I get this question all the time, "Why do you love summer so much? Don't the kids being home make you crazy?" and I've had several people ask me how to have their own Ultimate Super Mega Summer. Here's the truth, my kids make me crazy, but I love not having to pack lunches or waking sleeping children for school a lot more. When they get a little nutty, I have tricks to distract them.
1. Have a Routine
My kids know when they wake up, they have chores to do. Beds are made, rooms are tidied and they tackle their daily list. Cereal... it's what is for breakfast every day during the summer. When the kids were little, I put milk in a tiny plastic pitcher, perfect for little hands to get their own cereal. Yes, sometimes they make a mess, but it can be wiped up pretty easily, and they know to do it. My kids also have to do a worksheet or flashcards in the morning. Once the chores are done, they get a little time with their screens. It's a great motivator!

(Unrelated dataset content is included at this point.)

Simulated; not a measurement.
{"series": "Ions by the loss of CO from RuBrₙ(CO)4, in the gas", "what_changes": "the number of Br ligands, n", "about": "These values are gathered from the members' own records, and the series may have further members that aren't given here. A pair of members is compared in the methods that have both. The methods disagree on it if two put it in opposite orders, each by more than any stated margin, and it's otherwise too close to tell if one is within that margin. Signs are counted likewise. A percentage is null where the mean size is within the margin. Agreement between methods doesn't show that they're right.", "quantities": [{"quantity": "the threshold at 0 K of dissociative ionisation, in eV", "methods_and_checks": ["A threshold is the least energy that an electron has to bring for the parts at rest, with no barrier or resonance calculated, and a negative one means that the step gives out energy. Single points in PySCF, in a triple-zeta basis with diffuse functions (quadruple zeta for CCSD(T)), on ωB97X-D3(BJ) structures, with a shared spin–orbit shift and, unless the value is vertical, zero-point energy. A member may never have been made. The check that follows covers only the members that are marked as within it. On 16 measured thresholds of dissociative ionisation (of halomethanes, three hydrides and three carbonyls), ωB97M-V is off by a mean of 0.25 eV (2.1%), which passes the limit of 3% that was set beforehand, as do its trends."], "members": [{"member": "e⁻ + Ru(CO)4 → Ru(CO)3⁺ + CO + 2 e⁻", "note": "ωB97M-V is 0.44 eV from CCSD(T) for this value, so the main value is unsure. CCSD(T) is unsure, since its triples move it by 0.66 eV for this value.", "ωB97M-V": 8.77, "PBE0-D3(BJ)": 9.29, "r²SCAN-D4": 9.58, "B2GP-PLYP-D3(BJ)": 9.61, "CCSD(T)": 9.2}, {"member": "e⁻ + RuBr(CO)4 → RuBr(CO)3⁺ + CO + 2 e⁻", "ωB97M-V": 8.94, "PBE0-D3(BJ)": 9.15, "r²SCAN-D4": 9.2, "B2GP-PLYP-D3(BJ)": 9.18}, {"member": "e⁻ + RuBr2(CO)4 → RuBr2(CO)3⁺ + CO + 2 e⁻", "ωB97M-V": 10.09, "PBE0-D3(BJ)": 10.08, "r²SCAN-D4": 10.14, "B2GP-PLYP-D3(BJ)": 10.23}], "agreement": {"margin": 0.05, "all methods": {"on_each_member's_sign": {"agree": 3, "disagree": 0}, "on_each_pair's_order": {"agree": 2, "disagree": 1}}, "PBE0-D3(BJ) against ωB97M-V": {"on_each_member's_sign": {"agree": 3, "disagree": 0}, "on_each_pair's_order": {"agree": 2, "disagree": 1}, "mean_difference": 0.24, "mean_absolute_difference_as_percent_of_the_mean_size": 2.7, "mean_absolute_difference_in_changes_between_members_as_percent_of_their_mean_size": 40.2}, "r²SCAN-D4 against ωB97M-V": {"on_each_member's_sign": {"agree": 3, "disagree": 0}, "on_each_pair's_order": {"agree": 2, "disagree": 1}, "mean_difference": 0.373, "mean_absolute_difference_as_percent_of_the_mean_size": 4.0, "mean_absolute_difference_in_changes_between_members_as_percent_of_their_mean_size": 57.6}, "B2GP-PLYP-D3(BJ) against ωB97M-V": {"on_each_member's_sign": {"agree": 3, "disagree": 0}, "on_each_pair's_order": {"agree": 2, "disagree": 1}, "mean_difference": 0.407, "mean_absolute_difference_as_percent_of_the_mean_size": 4.4, "mean_absolute_difference_in_changes_between_members_as_percent_of_their_mean_size": 53.0}}}, {"quantity": "the threshold at 0 K of dissociative attachment, with the electron on what remains, in eV", "methods_and_checks": ["A threshold is the least energy that an electron has to bring for the parts at rest, with no barrier or resonance calculated, and a negative one means that the step gives out energy. Single points in PySCF, in a triple-zeta basis with diffuse functions (quadruple zeta for CCSD(T)), on ωB97X-D3(BJ) structures, with a shared spin–orbit shift and, unless the value is vertical, zero-point energy. A member may never have been made. Thresholds of attachment aren't checked against measurements."], "members": [{"member": "e⁻ + Ru(CO)4 → Ru(CO)3⁻ + CO", "ωB97M-V": 0.03, "PBE0-D3(BJ)": 0.01, "r²SCAN-D4": -0.11, "B2GP-PLYP-D3(BJ)": -0.17, "CCSD(T)": -0.12}, {"member": "e⁻ + RuBr(CO)4 → RuBr(CO)3⁻ + CO", "ωB97M-V": -1.67, "PBE0-D3(BJ)": -1.62, "r²SCAN-D4": -1.67, "B2GP-PLYP-D3(BJ)": -2.03}, {"member": "e⁻ + RuBr2(CO)4 → RuBr2(CO)3⁻ + CO", "ωB97M-V": -1.58, "PBE0-D3(BJ)": -1.6, "r²SCAN-D4": -1.69, "B2GP-PLYP-D3(BJ)": -1.66}], "agreement": {"margin": 0.05, "all methods": {"on_each_member's_sign": {"agree": 2, "disagree": 0, "too_close_to_tell": 1}, "on_each_pair's_order": {"agree": 2, "disagree": 0, "too_close_to_tell": 1}}, "PBE0-D3(BJ) against ωB97M-V": {"on_each_member's_sign": {"agree": 2, "disagree": 0, "too_close_to_tell": 1}, "on_each_pair's_order": {"agree": 2, "disagree": 0, "too_close_to_tell": 1}, "mean_difference": 0.00333, "mean_absolute_difference_as_percent_of_the_mean_size": 2.7, "mean_absolute_difference_in_changes_between_members_as_percent_of_their_mean_size": 4.1}, "r²SCAN-D4 against ωB97M-V": {"on_each_member's_sign": {"agree": 2, "disagree": 0, "too_close_to_tell": 1}, "on_each_pair's_order": {"agree": 2, "disagree": 0, "too_close_to_tell": 1}, "mean_difference": -0.0833, "mean_absolute_difference_as_percent_of_the_mean_size": 7.6, "mean_absolute_difference_in_changes_between_members_as_percent_of_their_mean_size": 8.2}, "B2GP-PLYP-D3(BJ) against ωB97M-V": {"on_each_member's_sign": {"agree": 2, "disagree": 0, "too_close_to_tell": 1}, "on_each_pair's_order": {"agree": 3, "disagree": 0}, "mean_difference": -0.213, "mean_absolute_difference_as_percent_of_the_mean_size": 19.5, "mean_absolute_difference_in_changes_between_members_as_percent_of_their_mean_size": 16.5}}}]}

2. Make a Summer Bucket List
We make a list of all the things we want to do during the summer on the last day of school. In my dreams, it's a cute thing we put on our wall, but the reality is it's a piece of paper with my notes on it. Some of the items on our list are super simple, such as "Eat Popsicles!" or "Play Hide and Seek." Every week we try and pick 2-3 things from it to check off the list. This year my family made a goal to find the best donuts in Los Angeles, so there are lots of donut shops on the list.
3. Set out a craft
|This was a paper craft, costume wearing is optional.|
4. Have a read aloud book
Wind in the Willows, The One and Only Ivan, Farmer Boy, Ribsy, and this summer we are reading Harry Potter. Harry Potter is new for AK, but Mr. Boy is happy to hear the story again.
5. Have fun!
Summers, like Popsicles don't last forever.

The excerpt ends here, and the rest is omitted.